City girl Kai Grove is spending the summer in Texas with Great-Aunt Lavinia Quirk, whose personality matched her name! Lavinia, who is related to her deceased father, didn't have kids (or guests), so Kai was pretty much on her own. Within a few hours she met Doodle, the girl across the street, and found The Exquisite Corpse. What Kai didn't know was how those two things would change her life.
At the same time Kai is settling into her summer, mystery-loving Leila Awan is soaking in Lahore, Pakistan. She is far away from her sister Nadia (the star of the family) and excited for an "authentic cultural experience." Exploring her uncle's library, she spotted a book with an intriguing title: The Exquisite Corpse.
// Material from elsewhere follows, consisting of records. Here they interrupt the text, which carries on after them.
r2SCANh run on HgAg2GeTeSSe2 (#1) (remark: doubtful: it includes the strain energy of another functional's geometry) finished: Ag2HgGeS2Se2–Ag2HgGeTe2Se2 mixing energy (C2 endmembers as reference) = 6.522 meV/atom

DFT results

r2SCAN gives a (01-12) slab of Ni3SeS [R3, rhombohedral] (remark: on the first side of (01−12), next to Ni) a dissociative adsorption barrier of gas-phase NH3 (r2SCAN) of 1.37 eV, a r2SCAN E_act for NH3_ads dissociation of 2.38 eV, an E_TS(NH3 dissociation, r²SCAN) of 1.37 eV and a r2SCAN dissociative adsorption energy of NH3 (adjacent fragments) of 0.87 eV.

r2SCAN gives a (010) slab of HfNb8WC8H2 [Cm, monoclinic] (remark: on (010), N next to Hf, H to C and Hf) a dissociative adsorption barrier of gas-phase NH3 (r2SCAN) of 0.17 eV, a r2SCAN E_act for NH3_ads dissociation of 1.24 eV and an E_TS(NH3 dissociation, r²SCAN) of 0.17 eV.

r2SCAN predicts that a (131) slab of Sn2CoLa [Cmcm, orthorhombic] (remark: on (131), N next to Co and La, H to Co) has a dissociative adsorption barrier of gas-phase NH3 (r2SCAN) of 0.01 eV, a r2SCAN E_act for NH3_ads dissociation of 0.93 eV and an E_TS(NH3 dissociation, r²SCAN) of 0.01 eV.

r2SCAN gives a (112) slab of Mn2BaAsN [Cmcm, orthorhombic] (remark: on (112), with the saddle 0.08 eV below the gas) a dissociative adsorption barrier of gas-phase NH3 (r2SCAN) of 0.00 eV.

r2SCAN gives a (0001) slab of χ-Co3W (remark: on (0001), with the saddle 0.05 eV below the gas) a dissociative adsorption barrier of gas-phase NH3 (r2SCAN) of 0.00 eV.

r2SCAN predicts that the (100) surface of SmTiO3 [Pnma] (remark: on (100), with the saddle 0.51 eV below the gas) has a dissociative adsorption barrier of gas-phase NH3 (r2SCAN) of 0.00 eV.

r2SCAN gives the (100) surface of Ba3ZnO [Pnma] (remark: on (100), with the saddle 0.19 eV below the gas) a dissociative adsorption barrier of gas-phase NH3 (r2SCAN) of 0.00 eV.

r2SCAN gives a (10-1) slab of GaHgCa2 [P21/m, monoclinic] (remark: on (10−1), N next to Ca, H to Ca and Hg) a dissociative adsorption barrier of gas-phase NH3 (r2SCAN) of 0.13 eV, a r2SCAN E_act for NH3_ads dissociation of 0.92 eV and an E_TS(NH3 dissociation, r²SCAN) of 0.13 eV.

First-principles data

We ran r2SCAN on Ga2SiS (I-42d, tetragonal) (element: Si) and found that its average screening contribution to the Si 2p3/2 shift is -0.10 eV.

DFT results

1. Al8 As4 P3 Sb1 (No. 6): HSE06 calculated band gap 1.32 eV
2. YCuAs (P-6m2): r2SCAN density of states within about 0.2 eV of the Fermi level 0.436 states/eV per atom, mean Fermi velocity 4.779 10⁵ m/s, Drude plasma energy (mean over directions) 3.880 eV, Drude plasma energy (in the basal plane) 3.964 eV, Drude plasma energy (along c) 3.708 eV, resistivity times mean free path, ρλ (mean over directions) 16.60 10⁻¹⁶ Ω m²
We ran PBE0-D3(BJ)//ωB97X-D3(BJ) on the gas-phase ion-pair formation e⁻ + tBuSH → CH3C(CH2)(CH3)SH⁺ (rearranged) + H⁻ + e⁻ (parent molecule: tert-butanethiol) (remark: not checked against measurements) and found that its thermochemical threshold energy at 0 K is 9.67 eV.
When a vacancy of Ga next to interstitial H in InGaZnO4 (P2/m) (with its cations ordered, net spin 1 μB at charge +1 and 0 μB at charge 0) is calculated with HSE (remark: one charge is never the lowest (negative U); the carrier changes its orbital on the way; from an extrapolated curve; such barriers missed their lab check, and real ones can be far lower), the classical capture barrier from the configuration-coordinate curves (hole capture at charge 0) is 0.00 eV.
When the aqueous cleavage of the Ge-H bond of GeH(GeH3)2-H (a cluster model of germanium) by acid hydrolysis with H3O⁺ (3 further explicit waters, etchant at 1 mol/L, direct path with no adduct) is calculated with PBE0-D3(BJ)/SMD//B3LYP-D4 (remark: this method missed its lab check), the Gibbs energy of the reactant complex relative to the separated reactants (25 °C) is 27.2 kJ/mol, the Gibbs energy of the transition state relative to the separated reactants (Ge-O forms, Ge-H breaks and 2 H transfers, 25 °C) is 136.7 kJ/mol and the Gibbs energy of the product complex relative to the separated reactants (25 °C) is 32.2 kJ/mol.
We ran HSE06 (relaxed in HSE06) on interstitial H in amorphous In-Ga-Zn oxide (In:Ga:Zn = 1:3:6) (154-atom sample no. 4, Fermi level at the conduction band minimum, against ½H2) (remark: a learned potential made the glass; the activation energy is too high, to judge by measurements) and found that its lowest formation energy plus long-range migration barrier (charge +1) is 0.47 eV.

Calculated properties

r2SCAN run on Sn₄Ge₉Si₃ (P1), indium-on-germanium substitution (In_Ge) (site 7 of 9), 1 out of 18 (remark: doubtful) finished: substitution energy = 0.50 eV
PBEsol run on BaB₂GeO₆ (R3̄), nitrogen-on-oxygen substitution (N_O), 1 out of 24 finished: substitution energy = 4.86 eV
HSE06 run on hexagonal ScRuSi, tin-on-silicon substitution (Sn_Si) (9-fold site), 1 out of 9 finished: substitution energy = 1.23 eV
r2SCAN run on Ni₆SnSe₂ (Cm), bismuth-on-tin substitution (Bi_Sn), 1 out of 4 finished: substitution energy = 1.56 eV
r2SCAN run on Y₂PtAl₆Ge₄ (R3̄m), silicon-on-germanium substitution (Si_Ge) (7-fold site), 1 out of 16 finished: substitution energy = 0.27 eV
LDA run on tialite (Al₂TiO₅), selenium-on-oxygen substitution (Se_O) (next to 2 Al and 1 Ti), 1 out of 30 (remark: doubtful: it includes the strain energy of another functional's geometry) finished: substitution energy = 6.61 eV
HSE06 run on Sr₂Ag₄BiSb₃ (C222), silicon-on-antimony substitution (Si_Sb) (4-fold site), 1 out of 9 (remark: doubtful: it includes the strain energy of another functional's geometry) finished: substitution energy = 1.07 eV
optPBE-vdW run on MgTiF₆ (R3̄), zirconium-on-titanium substitution (Zr_Ti), 1 out of 4 (remark: doubtful: it includes the strain energy of another functional's geometry) finished: substitution energy = -1.74 eV
r2SCAN+rVV10 run on TiWCr2N2 (P4mm), O substituting for N (next to 1 Cr, 1 Ti and 4 W), 1 in 8 finished: substitution energy = -0.66 eV
PBEsol run on layered hexagonal MgMoN₂, antimony-on-magnesium substitution (Sb_Mg), 1 out of 8 finished: substitution energy = 7.01 eV
HSE06 run on bandylite (H₄CuBO₄Cl), aluminum-on-boron substitution (Al_B), 1 out of 4 (remark: doubtful: it includes the strain energy of another functional's geometry) finished: substitution energy = -1.09 eV
LDA run on Nb3In (Pm-3n), Zr substituting for In, 1 in 8 (remark: doubtful: it includes the strain energy of another functional's geometry) finished: substitution energy = -0.07 eV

Simulation summary

Pd / r2SCAN / longitudinal speed of sound 4.68 km/s / transverse speed of sound 2.20 km/s / Debye temperature 297 K; vs experiment: longitudinal speed of sound 4.68 km/s, transverse speed of sound 2.005 km/s (cubic, 0 K), Debye temperature 275 K (from elastic constants, elastic constants extrapolated to 0 K)
Ruddlesden-Popper TiSr2O4 in I4/mmm / B3LYP / electronic permittivity 4.24; vs experiment: electronic permittivity 4.5 (powder, infrared reflectivity fit)
EuF3 in Pnma / BEEF-vdW / formation energy -3.66 eV/atom; vs experiment: formation enthalpy -1636 kJ/mol, or -4.238 eV/atom (298 K)
spinel Cr2ZnO4 / PBE (remark: the highest polar mode's) / TO phonon at Γ 573 cm⁻¹
orthorhombic ZnSiN2 in Pna21 / rVV10 / formation energy -0.81 eV/atom
tetragonal BiOCl in P4/nmm / r2SCAN0 / highest phonon at Γ with LO-TO splitting 571 cm⁻¹
kagome-staircase V2Ni3O8 / r2SCAN+D3 / formation energy -1.97 eV/atom
magnetite (Fe3O4) in Fd-3m / vdW-DF2 / volume 11.1 Å³/atom; vs experiment: volume 10.58 Å³/atom (293 K, diffraction)
tetragonal InTlSe2 / HSEsol / isotropic shear modulus 15.6 GPa / isotropic Young's modulus 40.0 GPa / isotropic Poisson's ratio 0.280 / elastic constant C11 48.0 GPa / elastic constant C12 17.0 GPa / elastic constant C13 16.5 GPa; vs experiment: C11 42.11 GPa (single crystal, ultrasonic pulse-echo overlap), C12 12.59 GPa (single crystal, ultrasonic pulse-echo overlap), C13 8.93 GPa (single crystal, ultrasonic pulse-echo overlap)
Al2Fe3Si3O12 in Ia-3d / HSE06 / calculated least direct gap 3.89 eV
FeB-type ThSi / r2SCAN+rVV10, corrected for spin-orbit coupling / formation energy -0.74 eV/atom; vs experiment: formation enthalpy -126 kJ/mol (298 K)
Sn2K2S5 in C2/c / BEEF-vdW / formation energy -0.80 eV/atom
hexagonal La2O3 / r2SCAN+rVV10 / bulk modulus 125 GPa; vs experiment: bulk modulus 113 GPa (A-type hexagonal)
rhombohedral NbLiO3 in R3c / revPBE+D3 / formation energy -2.52 eV/atom; vs experiment: formation enthalpy -1342 kJ/mol (rhombohedral, powder, 298 K, oxide melt solution calorimetry with thermochemical cycle)
CdI2-type MnI2, cell and atomic positions from r²SCAN+U+rVV10 / r2SCAN0 / calculated band gap 4.56 eV; vs experiment: MnI2 (P-3m1): band gap 4.4 eV (film, 1 layer, scanning tunnelling microscopy and spectroscopy)
chalcopyrite AgGaS2 in I-42d, on the r2SCAN structure / mBJ / calculated least direct gap 2.39 eV; vs experiment: band gap 2.7 eV (chalcopyrite, 298 K)
InBa2SbSe5 in Cmc2_1 / BLYP / formation energy -1.21 eV/atom
In3CuK2Se6 in C2/c / r2SCAN+rVV10 / formation energy -0.91 eV/atom
YbB6 in Pm-3m / HSEsol / volume 9.9 Å³/atom
Cr2SiO4 in Fddd / PBEsol (remark: it relaxed far from the starting structure) / volume 10.6 Å³/atom; vs experiment: volume 10.89 Å³/atom (diffraction)
BaLiB9O15 in R-3c / revPBE+D3 / formation energy -2.44 eV/atom
Zn2P2S6 in C2/m / revPBE (remark: it relaxed far from the starting structure) / volume 28.8 Å³/atom
InGdBa2Se5 in Cmc2_1, using the r2SCAN-rVV10 relaxed structure / B3LYP / calculated band gap 2.32 eV; vs experiment: band gap 2.24 eV (diffuse reflectance)
alpha-BeH2 in Ibam / B3LYP / formation energy -0.21 eV/atom; vs experiment: BeH2 (phase not stated): formation enthalpy -4.6 kcal/mol (298.15 K)
BaCuTeF in P4/nmm / r2SCAN+rVV10, corrected for spin-orbit coupling / formation energy -2.16 eV/atom
Na3MoO4Cl in P4/nmm / r2SCAN0 / formation energy -2.17 eV/atom
TiN / BEEF-vdW / elastic constant C33 576 GPa / elastic constant C44 161 GPa / elastic constant C66 161 GPa; vs experiment: C44 170 GPa (cubic)
rock-salt EuTe in Fm-3m / PBE+D3 / net magnetic moment 3.50 μB/atom
β-pyrochlore Os2KO6 / r2SCAN / spin moment of Os 0.66 μB
Rh2O3 in R-3c, on the r2SCAN structure / QSGW / calculated least direct gap 2.60 eV; vs experiment: Rh2O3 (III, Pbca): band gap 1.2 eV
NaSmP2S6 in P21/c / HSEsol (remark: 4f levels left out) / calculated least direct gap 3.85 eV
CeTl2P2S7 in P2_1/c / HSEsol / formation energy -0.89 eV/atom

First-principles data

We ran HSEsol on cubic PbHfO3 (Pm-3m) (started as Pm-3m) and found that its computed band gap is 3.42 eV. Experimentally, PbHfO3 (perovskite, Pbam) has a band gap of 3.4 eV (optical measurement). When D023 ZrAl3 (-2% biaxial strain in the (001) plane) is calculated with r2SCAN meta-GGA, the computed band gap is 0.00 eV. Experimentally, unstrained ZrAl3 (tetragonal, I4/mmm) has a band gap of 0 eV (a metal, no gap).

Calculated properties

A Ga atom (bonded to 4 O; 3.59 Å from the defect) at interstitial H (charge -1; as H on metal; nearest metals Zn at 1.7 Å, In at 1.9 Å, Zn at 2.9 Å, In at 2.9 Å and In at 3.4 Å) in a-InGaZnO4 at a low density of 5.53 g/cm³ was studied in r2SCAN (remark: not checked against measurements; a learned potential made the glass; usually not the lowest form at this charge; without the cell's charged background, about 0.2 eV higher per unit of positive charge; with the core hole its sign may differ), where its initial-state gallium 1s core-electron binding energy minus its mean value in the film without defects equals 0.24 eV and its initial-state contribution to the Ga 1s binding energy shift, referenced to the same atom with no defect present equals -0.01 eV.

We ran SCAN0 on Rb<sub>2</sub>ScAgCl<sub>6</sub> (rubidium scandium silver chloride) (Fm-3m) and found that its volume per atom is 27.5 Å^3/atom.
When Sn3Ge4C (P3m1) is calculated with HISS, the near-Fermi-level density of states (DOS, window half-width ≈ 0.2 eV) is 0.073 states/eV per atom.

wurtzite AlN doped with 33.3% Gd on the cation sites, (0001) film at -3% biaxial strain, one quasi-random Al32Gd16N48 cell / r²SCAN (remark: not checked against measurements) / static dielectric constant in the c-plane, strain-clamped 11.04 / static dielectric tensor component ε$_{33}$ at fixed strain 12.55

DFT results

Within r2SCAN meta-GGA, MgGa2GeN4 (Pmm2) is found to have a calculated electronic band gap of 1.38 eV.
Gold on the mercury site (next to 4 Te) in CdHg2STe2 (Imm2) (1/10 substitution) was studied in optB88-vdW (remark: doubtful: it includes the strain energy of another functional's geometry), where its ΔE_sub equals 1.21 eV.
Within HSE06 hybrid DFT, a neutral silver monovacancy (next to 12 Ag) in Ag7Cu (Cmmm) (32-atom simulation cell) (remark: doubtful) is found to have a DOS within ~0.4 eV of E_F of 0.217 states/eV per atom.
Ti4CrPd3 (P4/mmm) was studied in MACE-MPA-0 (machine-learned potential) (remark: without LO-TO splitting), where its maximum zone-center phonon frequency (no LO-TO splitting) equals 267 1/cm.
Mn2Co8Al5In (P2/m) was studied in DFT (PBEsol), where its DOS within ~0.4 eV of E_F equals 0.631 states/eV per atom, its spin polarisation in the vicinity of the Fermi level equals 38.89 %, its largest single-site spin moment (m_max) equals 2.821 μ_B and its alloy formation enthalpy from the R-3m parent compounds MnCo4In3 and MnCo4Al3 equals 29.64 meV/atom.
MnCo5Zn2 (I4/mmm) was studied in SevenNet-l3i5 (machine-learned potential), where its E_f equals 0.04 eV atom⁻¹.
CdTa2O6 (cadmium metatantalate) (C2/m) was studied in r2SCAN meta-GGA, where its average distance from Ta to its 6 nearest neighbors equals 2.019 Å.
A neutral O interstitial in Sr8BiSb5 (I-4) (28-atom cell) was studied in r2SCAN meta-GGA (remark: doubtful: a reported test of magnetic order or of stability may not show what is said of it), where its maximum atomic displacement in the host lattice equals 1.329 Å.
Within r2SCAN meta-GGA, Pt substituting for Ir in Zr2V3Ir (R-3m) (12.5% Pt) is found to have a unit-cell parameter a of 5.177 Å, a lattice constant c of 12.81 Å, a mean dopant–neighbour distance over the 6 closest atoms of 2.632 Å and a volume change per atom of 0.108 %.
NiAlCu3 (Cm) was studied in DFT (PBEsol), where its DOS within ~0.4 eV of E_F equals 0.473 states/eV per atom.
Al2InGaP3Sb (Amm2) was studied in DFT (PBEsol) (remark: doubtful), where its static relative permittivity equals 12.9.
Within r2SCAN meta-GGA, magnesium on the scandium site in Sc2Mn3Al (R-3m) (1/8 substitution) is found to have a DOS within ~0.4 eV of E_F of 0.843 states/eV per atom.
Copper on the silver site in B11 TiAg (P4/nmm) (1/16 substitution) was studied in r2SCAN meta-GGA, where its DOS within ~0.4 eV of E_F equals 0.513 states/eV per atom.
Ga2Al2PAs3 (Cm) was studied in DFT (PBEsol), where its calculated maximum gap around the Fermi energy equals 1.246 eV and its calculated energy gap between occupied and unoccupied states equals 1.246 eV.
Sc3Pd2In3 (P-62m) was studied in DFT (PBEsol), where its E_f equals -0.73 eV atom⁻¹.
Within DD-PBE0, Zn2HfO4 (C2/m) is found to have a calculated electronic band gap of 5.16 eV.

Simulation summary

TiTeSe [P2_1/m]; r²SCAN, for the best-conducting or the mean polarisation; lowest plasmon energy (best-conducting or mean polarization) 6.35 eV
damiaoite (PtIn2); PBEsol; resistivity ρ at 300 K 5.7 μΩ·cm
Ga6S7 [P-3m1]; r2SCAN; magnetization M 0.00 μB/atom
Ni2Si5P7 [C2]; r2SCAN; magnetization M 0.00 μB/atom
Ba2Au [R-3m]; r²SCAN+rVV10; density ρ 5.39 g cm⁻³; cohesive energy (E_coh) 3.26 eV atom⁻¹
NaLi3S2 [Pmn2_1]; HSE06; calculated minimum direct band gap 4.77 eV
CuInSnTe4 [I-4]; HSE06; calculated minimum direct band gap 0.70 eV
Ac2RuZn [Amm2]; isotropic Eliashberg theory in r²SCAN; isotropic Eliashberg T_c (r2SCAN) 3.5 K
ScBeSi [P6_3/mmc]; phonons alone in r²SCAN, at 300 K; electron mean free path λ at 300 K (r2SCAN) 9.5 nm
CsBa4Nb3O12 [R-3m]; HSE06; calculated minimum direct band gap 5.99 eV
K3H [P-3m1]; PBEsol; phonon-limited electrical resistivity at 300 K in the lowest-resistivity direction 7.51 μΩ·cm; ρ_max/ρ_min over crystal directions 115.96; Ziman resistivity ρ_e-ph at T = 77 K 1.71 μΩ·cm; temperature coefficient of resistivity (TCR) due to electron-phonon scattering at 300 K 0.41 % per K; Drude relaxation time at 300 K 50.6 fs; ħω_p (PBEsol) 2.93 eV
Mg2RhSb [F-43m]; r2SCAN; density ρ 6.33 g cm⁻³; formation energy with respect to competing phases 277 meV/atom; D(E_F) 0.20 per eV per atom
SeOCl2 [Pmn2_1]; r2SCAN; heat of formation -0.54 eV atom⁻¹
Li2C6I [R3m]; r²SCAN+rVV10; optical transmission window width above the lowest-energy plasmon 1.34 eV; hyperbolic bandwidth 2.07 eV; metric chroma (C*) 79; color coordinate L* 74; colour coordinate a* 3; b* component in CIE L*a*b* color space 79
AgBeF3 [Cmc2_1]; r²SCAN+rVV10; heat of formation -2.56 eV atom⁻¹
Li2IrAl [F-43m]; r2SCAN; density ρ 7.38 g cm⁻³; formation energy with respect to competing phases 35 meV/atom; cohesive energy (E_coh) 3.96 eV atom⁻¹; D(E_F) 0.27 per eV per atom
AgAlCl4 [Pc]; at 0 K, r²SCAN+rVV10; maximum clamped Pockels coefficient r^S 2.73 pm/V; n³r^S in the optimum orientation 13.3 pm/V; maximum clamped n³r/ε (ε along the applied field) 2.86 pm/V
CsWO2(AsO4) [Fddd]; DD-r²SCANH with spin-orbit coupling; E_g^dir − E_g (DD-r2SCANH) 0.03 eV
BaTl3 [Pm-3m]; r2SCAN; heat of formation -0.30 eV atom⁻¹
LiBrO3·H2O [P1]; vdW-DF3-opt2; density ρ 2.83 g cm⁻³
Cs2SnGeBr6 [Cm]; HSE06; calculated E_g 0.90 eV [measured: Cs2SnGeBr6 (alloy, Pm-3m): band gap = 1.9 eV (diffuse reflectance)]
ZrNb [P4/mmm]; PBEsol, quasi-harmonic to first order; direction-averaged linear CTE at 300 K from PBEsol 5.4 ppm/°C; average α_L (PBEsol, 300–1000 K) 5.8 ppm/°C; average Grüneisen parameter at 300 K (PBEsol) 0.92
BeP2O6 [I-42m]; r²SCAN+rVV10; magnetization M 0.00 μB/atom
VBO4 [I-4]; r²SCAN+rVV10; calculated minimum direct band gap 3.34 eV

When the girls opened their copy the first time, there were few words there. But, as each added a few words or asked a question, the story began to reveal itself. Through these pages, the girls met Ralph T. Flabbergast and Edwina Pickle, and learned about their lives and their love for each other. Despite the fact that these people (may) have lived a long time ago, Lelia and Kai could not tear themselves away from the book. Separately - and yet somehow together - the girls learn how we are connected to each other and through time.
What a wonderfully refreshing, fun, and unique story. Except for Pettyfer, who was a pretty stereotypical bully, all the other characters are vivid and unique. Aunt Lavinia is a hipster; Mamoo has a Yoda-ness to him; Doodle reminds me of Pippi Longstocking. Leila's struggle with being part of a culture and yet not fully understanding it is so real, and very powerful.
The layers are exquisite, and readers can be in the past and the present at the same time in beautiful ways that are, as the story illustrates, connected. Believe it or not, The Exquisite Corpse is not the most magical part. But to explain it would reveal too much of the story.
Highly recommended for readers of all ages. This would be a great read-aloud at bed time, listening to as an audio book, or reading independently. Reluctant readers will appreciate the short chapters.
The Exquisite Corpse is part mystery, part adventure, and completely magical. Readers are immersed in the rural Texas and Lahore, Pakistan today and yet also part of an historical love. Short chapters, and great sensory language make it appealing to all readers.
None, really. There is an Eid tradition of slaughtering a goat, which is described in the story. It doesn't happen, but readers should be aware.
Two narrators tell the story of an historical love, bound in the pages of a book.
10 and Up
9 and Up
Borrow, but don't be surprised if the kids want you to buy a copy so they can read it again.